Uncovering the Characters

Although the show is a murder mystery, the emphasis remains on the characters. Like the protagonists of David Fincher’s “Seven,” Hart and Cohle are brooding detectives hot on the extremely creepy case. The tension between their different attitudes underscores the show’s themes of nihilism, depravity and obsession. Hart focuses more on his family and Cohle obsesses over the case. Each episode showcases their different approach, as Hart’s, the everyman, has to parse through Cohle’s ruminations on life’s futility.

The two-person dynamic coupled with the series’ time-skips thoroughly characterize each detective. We watch Hart’s family life disintegrate because of his greed, while Cohle struggles to reconcile duty and belief. One man lies to others about who he is and the other lies to himself. Through the eight episodes, we witness how they are broken by the horrors they have endured. This contrast makes their debates of philosophy oddly compelling.

The Texan

When news broke that Matthew McConaughey and Woody Harrelson were in a show on HBO, people were ecstatic. McConaughey is going through a career renaissance of moody, introspective roles, so expectations were high for his involvement. His performance as Rust Cohle is determined, aloof and hyper-competent. Cohle is a Texan in Louisiana, an atheist among Christians and a cynic in a world he loathes. He is an outsider. What sets him apart the most is his worldview.

Cohle’s metaphysical tangents propose an interesting view of nihilism. He describes himself as a realist, which means he is a pessimist. Cohle believes people are inherently evil and human consciousness is an evolutionary mistake. Our self-awareness leads to suffering because there is no greater meaning. Death is the only way out. This is an unusual worldview and the show recognizes that. Cohle is miserably living out a contradiction by not freeing himself from this mortal coil.

Beyond the Psychosphere

Cohle is the most interesting — and divisive — character in “True Detective.” McConaughey’s penchant for playing brooding antiheroes makes Cohle seem pretentious in retrospect. His quiet rants about existence resemble McConaughey’s fantastically weird Lincoln commercials. His ramblings about the psychosphere and experiencing time as a flat circle are as weird in-context as out. Besides, Cohle is presented as the coolest character in the show. He is smarter than the entire police division and is a capable fighter.
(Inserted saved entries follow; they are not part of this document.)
Relaxed structures from a DFT study of As on Si's site in SiC (P63mc)

They can include metastable forms and reference structures, such as a clean host or a free molecule. Learned potentials proposed many of the starting structures, and made any amorphous part.

A periodic cell (AsC80Si79, charge +1), relaxed in HSE06:
160
Lattice="-6.1455 10.6444 0 7.6819 -2.6611 -10.0561 -12.2911 -5.3222 0" pbc="T T T"
Si 0 -5.319 -10.054
Si -6.149 -0.001 -10.054
Si -3.07 -0.001 -10.054
Si -7.685 2.659 -10.054
Si -4.609 2.661 -10.051
Si -1.534 2.66 -10.053
Si -3.073 5.325 -10.054
C -6.146 -5.322 -8.164
C -3.071 -5.321 -8.172
C -7.685 -2.658 -8.172
C -4.608 -2.658 -8.172
C -1.537 -2.66 -8.171
C 1.535 -2.661 -8.171
C 4.607 -2.663 -8.172
C -9.22 0.001 -8.171
C -6.146 0.001 -8.17
C -3.073 0.001 -8.17
C -0.001 0.001 -8.171
C 3.069 0.001 -8.173
C -10.755 2.659 -8.172
C -7.682 2.662 -8.17
C -4.61 2.662 -8.17
C -1.537 2.662 -8.17
C 1.535 2.662 -8.171
C -6.146 5.323 -8.17
C -3.074 5.322 -8.17
C -0.001 5.323 -8.171
Si -4.603 -6.213 -7.571
Si -6.147 -3.539 -7.571
Si 4.6 -0.891 -7.571
Si -3.071 -3.546 -7.545
Si -0.001 -3.547 -7.542
Si -7.684 -0.883 -7.545
Si -4.609 -0.883 -7.544
Si -1.537 -0.886 -7.542
Si 1.531 -0.888 -7.545
Si -9.217 1.773 -7.545
Si -6.146 1.775 -7.541
Si -3.073 1.775 -7.541
Si -0.002 1.775 -7.542
Si 3.069 1.776 -7.546
Si -7.68 4.435 -7.544
Si -4.61 4.436 -7.541
Si -1.538 4.435 -7.542
Si 1.535 4.435 -7.543
Si -3.077 7.095 -7.545
Si -0.002 7.094 -7.546
C -7.71 -6.224 -5.66
C -9.22 -3.547 -5.651
C -6.147 -3.517 -5.661
C -3.074 -3.547 -5.651
C -10.756 -0.886 -5.651
C -7.682 -0.884 -5.653
C -4.612 -0.884 -5.652
C -1.538 -0.886 -5.651
C 1.533 -0.888 -5.652
C -12.293 1.775 -5.651
C -9.217 1.775 -5.653
C -6.147 1.775 -5.65
C -3.075 1.775 -5.65
C -0.002 1.775 -5.65
C -10.73 4.422 -5.661
C -7.682 4.434 -5.652
C -4.611 4.436 -5.651
C -1.538 4.436 -5.65
C -6.147 7.097 -5.651
C -3.077 7.097 -5.652
As -6.147 -5.321 -5.023
Si -1.532 -2.657 -5.027
Si -7.705 -2.642 -5.021
Si -4.587 -2.641 -5.021
Si -9.221 0 -5.028
Si -6.146 0.005 -5.027
Si -3.071 0.004 -5.028
Si -0.005 0.002 -5.028
Si 3.044 0.011 -5.021
Si -10.751 2.634 -5.021
Si -7.679 2.661 -5.026
Si -4.609 2.662 -5.028
Si -1.538 2.662 -5.028
Si 1.529 2.664 -5.027
Si -9.192 5.334 -5.021
Si -6.143 5.324 -5.028
Si -3.075 5.319 -5.028
Si -0.002 5.317 -5.027
Si -4.613 7.982 -5.027
Si -1.543 7.955 -5.021
C -9.22 -5.323 -3.142
C -10.756 -2.661 -3.142
C -7.683 -2.661 -3.142
C -4.61 -2.661 -3.142
C -12.292 0 -3.142
C -9.218 0 -3.144
C -6.146 0 -3.143
C -3.074 0 -3.143
C -0.001 -0.001 -3.143
C -13.829 2.66 -3.142
C -10.755 2.661 -3.142
C -7.683 2.661 -3.143
C -4.61 2.661 -3.142
C -1.538 2.661 -3.142
C -12.292 5.322 -3.107
C -9.218 5.322 -3.142
C -6.146 5.322 -3.143
C -3.074 5.322 -3.143
C -7.682 7.983 -3.143
C -4.61 7.983 -3.143
Si -10.761 -4.434 -2.511
Si -7.705 -4.423 -2.497
Si -12.293 -1.775 -2.513
Si -9.223 -1.771 -2.511
Si -6.145 -1.77 -2.51
Si -3.068 -1.771 -2.511
Si -13.829 0.88 -2.511
Si -10.754 0.881 -2.511
Si -7.681 0.887 -2.512
Si -4.609 0.888 -2.513
Si -1.537 0.887 -2.514
Si -15.368 3.545 -2.51
Si -12.291 3.522 -2.497
Si -9.214 3.546 -2.509
Si -6.145 3.548 -2.513
Si -3.074 3.547 -2.514
Si -10.732 6.222 -2.496
Si -7.676 6.211 -2.51
Si -4.61 6.208 -2.513
Si -6.146 8.87 -2.513
C -10.754 -4.435 -0.622
C -12.291 -1.774 -0.621
C -9.217 -1.774 -0.622
C -6.145 -1.774 -0.622
C -13.827 0.887 -0.622
C -10.754 0.888 -0.622
C -7.682 0.887 -0.622
C -4.609 0.887 -0.623
C -1.536 0.887 -0.621
C -15.364 3.548 -0.622
C -12.291 3.548 -0.618
C -9.218 3.548 -0.622
C -6.146 3.549 -0.623
C -3.073 3.548 -0.621
C -13.827 6.209 -0.618
C -10.755 6.209 -0.618
C -7.682 6.209 -0.621
C -4.61 6.209 -0.623
C -9.218 8.869 -0.622
C -6.146 8.869 -0.623
Si -10.753 -2.661 -0.004
Si -12.29 0.001 -0.004
Si -9.217 0.001 0
Si -6.146 0.001 -0.001
Si -3.074 -0.001 -0.005
Si -0.001 -0.002 -0.005
Si -7.682 2.661 0
Si -4.612 2.661 -0.006
Si -1.537 2.661 -0.007
Si -6.146 5.322 -0.001
Si -3.075 5.323 -0.005
Si -7.682 7.983 0
Si -4.611 7.982 -0.001

A periodic cell (AsC80Si79, charge +1), relaxed in DD-r2SCAN (15.1% exact exchange):
160
Lattice="-6.1389 10.6328 0 7.6736 -2.6582 -10.0475 -12.2777 -5.3164 0" pbc="T T T"
Si 0.001 -5.313 -10.045
Si -6.142 -0.001 -10.045
Si -3.066 -0.001 -10.044
Si -7.676 2.656 -10.045
Si -4.604 2.658 -10.042
Si -1.532 2.656 -10.044
Si -3.07 5.319 -10.045
C -6.14 -5.316 -8.158
C -3.068 -5.315 -8.165
C -7.676 -2.656 -8.165
C -4.603 -2.656 -8.165
C -1.535 -2.658 -8.164
C 1.533 -2.658 -8.164
C 4.603 -2.66 -8.165
C -9.209 0 -8.164
C -6.139 0.001 -8.163
C -3.07 0.001 -8.163
C -0.001 0.001 -8.164
C 3.066 0.001 -8.166
C -10.743 2.656 -8.165
C -7.674 2.658 -8.163
C -4.605 2.659 -8.163
C -1.535 2.659 -8.163
C 1.534 2.659 -8.164
C -6.139 5.317 -8.163
C -3.07 5.316 -8.163
C -0.001 5.317 -8.163
Si -4.598 -6.206 -7.564
Si -6.14 -3.536 -7.564
Si 4.595 -0.89 -7.564
Si -3.068 -3.542 -7.539
Si -0.001 -3.544 -7.535
Si -7.675 -0.883 -7.538
Si -4.604 -0.882 -7.538
Si -1.535 -0.885 -7.535
Si 1.53 -0.887 -7.538
Si -9.207 1.77 -7.538
Si -6.139 1.773 -7.534
Si -3.07 1.773 -7.534
Si -0.002 1.772 -7.535
Si 3.066 1.774 -7.539
Si -7.671 4.43 -7.538
Si -4.605 4.431 -7.534
Si -1.536 4.43 -7.535
Si 1.533 4.43 -7.536
Si -3.074 7.087 -7.538
Si -0.001 7.086 -7.539
C -7.702 -6.217 -5.655
C -6.14 -3.514 -5.656
C -10.718 4.416 -5.656
C -9.21 -3.543 -5.646
C -3.07 -3.543 -5.646
C -10.744 -0.885 -5.646
C -7.674 -0.884 -5.647
C -4.606 -0.883 -5.647
C -1.536 -0.885 -5.646
C 1.532 -0.887 -5.647
C -12.279 1.772 -5.646
C -9.207 1.773 -5.647
C -6.14 1.773 -5.645
C -3.071 1.773 -5.645
C -0.002 1.773 -5.645
C -7.674 4.429 -5.647
C -4.606 4.43 -5.646
C -1.537 4.431 -5.645
C -6.14 7.089 -5.646
C -3.073 7.089 -5.647
As -6.14 -5.316 -5.018
Si -1.53 -2.654 -5.022
Si -7.697 -2.64 -5.016
Si -4.581 -2.639 -5.016
Si -9.211 0 -5.023
Si -6.139 0.004 -5.022
Si -3.068 0.004 -5.023
Si -0.004 0.002 -5.023
Si 3.041 0.011 -5.016
Si -10.74 2.63 -5.016
Si -7.671 2.658 -5.022
Si -4.604 2.659 -5.023
Si -1.537 2.658 -5.023
Si 1.528 2.661 -5.023
Si -9.181 5.328 -5.016
Si -6.136 5.318 -5.023
Si -3.071 5.312 -5.023
Si -0.002 5.31 -5.023
Si -1.541 7.946 -5.016
Si -4.608 7.973 -5.022
C -9.21 -5.317 -3.139
C -10.744 -2.658 -3.139
C -7.674 -2.658 -3.139
C -4.604 -2.658 -3.139
C -12.278 -0.001 -3.139
C -9.208 0 -3.141
C -6.139 0 -3.14
C -3.07 0 -3.14
C -0.001 -0.001 -3.14
C -13.814 2.657 -3.139
C -10.743 2.657 -3.139
C -7.674 2.658 -3.14
C -4.605 2.658 -3.14
C -1.536 2.658 -3.14
C -12.278 5.316 -3.103
C -9.208 5.316 -3.139
C -6.139 5.316 -3.14
C -3.071 5.316 -3.14
C -7.674 7.974 -3.14
C -4.605 7.974 -3.14
Si -10.749 -4.429 -2.509
Si -7.697 -4.418 -2.494
Si -12.28 -1.774 -2.511
Si -9.213 -1.769 -2.508
Si -6.138 -1.768 -2.507
Si -3.064 -1.769 -2.508
Si -13.814 0.879 -2.509
Si -10.742 0.88 -2.508
Si -7.673 0.886 -2.509
Si -4.604 0.887 -2.511
Si -1.535 0.886 -2.512
Si -15.351 3.541 -2.507
Si -12.278 3.517 -2.494
Si -9.204 3.542 -2.507
Si -6.138 3.544 -2.511
Si -3.07 3.542 -2.512
Si -10.72 6.215 -2.494
Si -7.667 6.204 -2.508
Si -4.604 6.201 -2.511
Si -6.139 8.86 -2.51
C -10.742 -4.431 -0.621
C -12.277 -1.772 -0.62
C -9.207 -1.772 -0.621
C -6.138 -1.773 -0.621
C -13.812 0.886 -0.621
C -10.742 0.886 -0.621
C -7.673 0.886 -0.621
C -4.604 0.886 -0.622
C -1.534 0.885 -0.621
C -15.347 3.544 -0.621
C -12.277 3.544 -0.618
C -9.208 3.544 -0.621
C -6.139 3.544 -0.622
C -3.069 3.544 -0.621
C -13.812 6.202 -0.618
C -10.743 6.202 -0.618
C -7.673 6.202 -0.621
C -4.605 6.202 -0.622
C -9.208 8.859 -0.621
C -6.139 8.859 -0.622
Si -10.742 -2.658 -0.004
Si -12.277 0.001 -0.004
Si -9.207 0.001 0
Si -6.139 0.001 0
Si -3.071 -0.002 -0.005
Si 0 -0.003 -0.005
Si -7.673 2.658 0
Si -4.607 2.658 -0.005
Si -1.535 2.658 -0.007
Si -6.139 5.316 0
Si -3.072 5.317 -0.005
Si -7.673 7.974 0
Si -4.606 7.973 -0.001

A periodic cell (AsC80Si79, charge +1), relaxed in r2SCAN:
160
Lattice="-6.1557 10.662 0 7.6947 -2.6655 -10.0772 -12.3115 -5.331 0" pbc="T T T"
Si 0.001 -5.328 -10.074
Si -6.159 -0.002 -10.074
Si -3.075 -0.001 -10.074
Si -7.697 2.663 -10.074
Si -4.617 2.665 -10.071
Si -1.536 2.664 -10.073
Si -3.078 5.334 -10.074
C -6.157 -5.331 -8.182
C -3.076 -5.33 -8.19
C -7.697 -2.663 -8.19
C -4.615 -2.663 -8.19
C -1.539 -2.665 -8.188
C 1.538 -2.665 -8.188
C 4.615 -2.668 -8.19
C -9.235 0 -8.188
C -6.156 0.001 -8.187
C -3.078 0.001 -8.187
C -0.001 0.001 -8.188
C 3.074 0.001 -8.19
C -10.773 2.663 -8.19
C -7.695 2.666 -8.187
C -4.617 2.666 -8.187
C -1.539 2.666 -8.187
C 1.538 2.666 -8.188
C -6.156 5.332 -8.187
C -3.078 5.331 -8.187
C -0.001 5.331 -8.188
Si -4.611 -6.223 -7.587
Si -3.076 -3.552 -7.561
Si -0.001 -3.554 -7.557
Si -6.157 -3.545 -7.587
Si -7.696 -0.885 -7.561
Si -4.617 -0.885 -7.56
Si -1.54 -0.888 -7.557
Si 1.534 -0.889 -7.561
Si 4.608 -0.893 -7.587
Si -9.232 1.775 -7.561
Si -6.156 1.778 -7.556
Si -3.078 1.778 -7.556
Si -0.001 1.777 -7.557
Si 3.074 1.778 -7.561
Si -7.692 4.442 -7.56
Si -4.618 4.443 -7.557
Si -1.54 4.442 -7.557
Si 1.537 4.442 -7.558
Si -3.082 7.106 -7.56
Si -0.001 7.106 -7.561
C -7.726 -6.237 -5.674
C -9.236 -3.553 -5.663
C -3.078 -3.553 -5.663
C -6.156 -3.519 -5.674
C -10.774 -0.888 -5.663
C -7.695 -0.886 -5.664
C -4.619 -0.886 -5.664
C -1.541 -0.888 -5.663
C 1.536 -0.89 -5.664
C -12.313 1.777 -5.663
C -9.233 1.778 -5.664
C -6.157 1.778 -5.662
C -3.08 1.778 -5.662
C -0.002 1.777 -5.662
C -10.744 4.427 -5.674
C -7.695 4.441 -5.664
C -4.619 4.442 -5.663
C -1.541 4.443 -5.662
C -6.157 7.108 -5.662
C -3.082 7.108 -5.664
As -6.157 -5.331 -5.032
Si -1.534 -2.661 -5.037
Si -7.719 -2.647 -5.031
Si -4.594 -2.646 -5.03
Si -9.236 0 -5.038
Si -6.156 0.004 -5.036
Si -3.076 0.004 -5.038
Si -0.005 0.002 -5.038
Si 3.048 0.011 -5.031
Si -10.769 2.637 -5.031
Si -7.692 2.665 -5.036
Si -4.617 2.666 -5.037
Si -1.541 2.666 -5.038
Si 1.532 2.668 -5.037
Si -9.206 5.343 -5.03
Si -6.152 5.332 -5.037
Si -3.08 5.327 -5.038
Si -0.002 5.325 -5.037
Si -4.62 7.995 -5.037
Si -1.545 7.967 -5.031
C -9.233 0 -3.15
C -9.235 -5.332 -3.148
C -10.774 -2.666 -3.149
C -7.695 -2.665 -3.149
C -4.617 -2.665 -3.148
C -12.312 -0.001 -3.149
C -6.156 0 -3.149
C -3.079 0 -3.149
C -0.001 -0.001 -3.149
C -13.852 2.664 -3.148
C -10.773 2.664 -3.149
C -7.695 2.665 -3.149
C -4.618 2.665 -3.149
C -1.54 2.665 -3.149
C -12.312 5.331 -3.108
C -9.233 5.331 -3.148
C -6.156 5.33 -3.15
C -3.079 5.33 -3.149
C -7.695 7.996 -3.149
C -4.617 7.996 -3.149
Si -10.779 -4.441 -2.516
Si -7.718 -4.43 -2.501
Si -12.313 -1.779 -2.518
Si -9.238 -1.774 -2.516
Si -6.155 -1.773 -2.515
Si -3.072 -1.774 -2.516
Si -13.852 0.881 -2.516
Si -10.772 0.882 -2.516
Si -7.694 0.888 -2.517
Si -4.617 0.889 -2.518
Si -1.54 0.889 -2.519
Si -12.312 3.526 -2.501
Si -15.393 3.551 -2.515
Si -9.229 3.551 -2.514
Si -6.155 3.553 -2.518
Si -3.079 3.552 -2.519
Si -10.749 6.232 -2.501
Si -7.688 6.221 -2.515
Si -4.617 6.218 -2.518
Si -6.155 8.885 -2.518
C -10.772 -4.443 -0.623
C -12.311 -1.777 -0.623
C -9.232 -1.777 -0.623
C -6.155 -1.777 -0.623
C -13.85 0.888 -0.623
C -10.771 0.889 -0.623
C -7.694 0.888 -0.623
C -4.617 0.888 -0.624
C -1.539 0.888 -0.623
C -15.389 3.554 -0.623
C -12.311 3.554 -0.619
C -9.233 3.554 -0.623
C -6.156 3.554 -0.624
C -3.078 3.554 -0.623
C -13.85 6.219 -0.619
C -10.772 6.219 -0.619
C -7.694 6.219 -0.622
C -4.617 6.219 -0.624
C -9.233 8.884 -0.623
C -6.156 8.884 -0.624
Si -10.771 -2.665 -0.004
Si -12.31 0.001 -0.004
Si -9.232 0.001 0.001
Si -6.156 0.001 0
Si -3.079 -0.002 -0.005
Si 0 -0.003 -0.004
Si -7.694 2.665 0
Si -4.62 2.665 -0.005
Si -1.54 2.665 -0.007
Si -6.156 5.33 0
Si -3.08 5.332 -0.005
Si -7.695 7.996 0.001
Si -4.618 7.995 0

Rust Cohle would be one-dimensional if he were not a homicide detective. He lives out a contradiction. He believes life is meaningless and death is our escape, but actively prevents murders and enforces justice. His disgust with the satanic murders propels his obsession through murky Louisiana backwoods. The reason I love this portrayal is because Cohle is presented as smart, but not right. Hart is a sleazy idiot, but even he makes valid criticisms of Cohle’s worldview. Viewers should confront the appeal of nihilism in a fallen world. Like Cohle, we should see that “the light’s winning.”